Why does my homespun sizeof operator need a char* cast?

Question

Below is the program to find the size of a structure without using sizeof operator:

struct MyStruct
{
  int i;
  int j;
};

int main()
{
   struct MyStruct *p=0;
   int size = ((char*)(p+1))-((char*)p);
   printf("\nSIZE : [%d]\nSIZE : [%d]\n", size);
   return 0;
}

Why is typecasting to char * required?

If I don't use the char* pointer, the output is 1 - why?

Answer 1

Because pointer arithmetic works in units of the type pointed to. For example:

int* p_num = malloc(10 * sizeof(int)); 
int* p_num2 = p_num + 5;

Here, p_num2 does not point five bytes beyond p_num, it points five integers beyond p_num. If on your machine an integer is four bytes wide, the address stored in p_num2 will be twenty bytes beyond that stored in p_num.
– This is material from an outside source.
Calculations on an O atom (bonded to 1 In and 3 Zn; 3.95 Å from the defect) at interstitial H (charge -1; as a hydroxyl; nearest metals Zn at 2.4 Å, In at 2.6 Å, In at 2.6 Å, In at 2.9 Å and Zn at 3.2 Å) in low-density amorphous structure of InGaZnO$_{4}$ at 4.75 grams per cubic centimetre with r2SCAN (remark: not checked against measurements; a learned potential made the glass; it may ionize in a larger cell; metals trap two of the electrons, and in HSE06 such forms are almost never as stable as charge +1; without the cell's charged background, about 0.2 eV higher per unit of positive charge; with the core hole its sign may differ) yield an O 1s binding energy shift without final-state effects, relative to the O average in the defect-free film of -0.77 eV and an O 1s binding energy shift in the initial-state approximation, relative to the same atom without the defect of -0.02 eV.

The reason for this is mainly so that pointers can be indexed like arrays. p_num[5] is exactly equivalent to *(p_num + 5), so it wouldn't make sense for pointer arithmetic to always work in bytes, otherwise p_num[5] would give you some data that started in the middle of the second integer, rather than giving you the sixth integer as you would expect.

In order to move a specific number of bytes beyond a pointer, you need to cast the pointer to point to a type that is guaranteed to be exactly 1 byte wide (a char).

Also, you have an error here:

printf("\nSIZE : [%d]\nSIZE : [%d]\n", size);

You have two format specifiers but only one argument after the format string.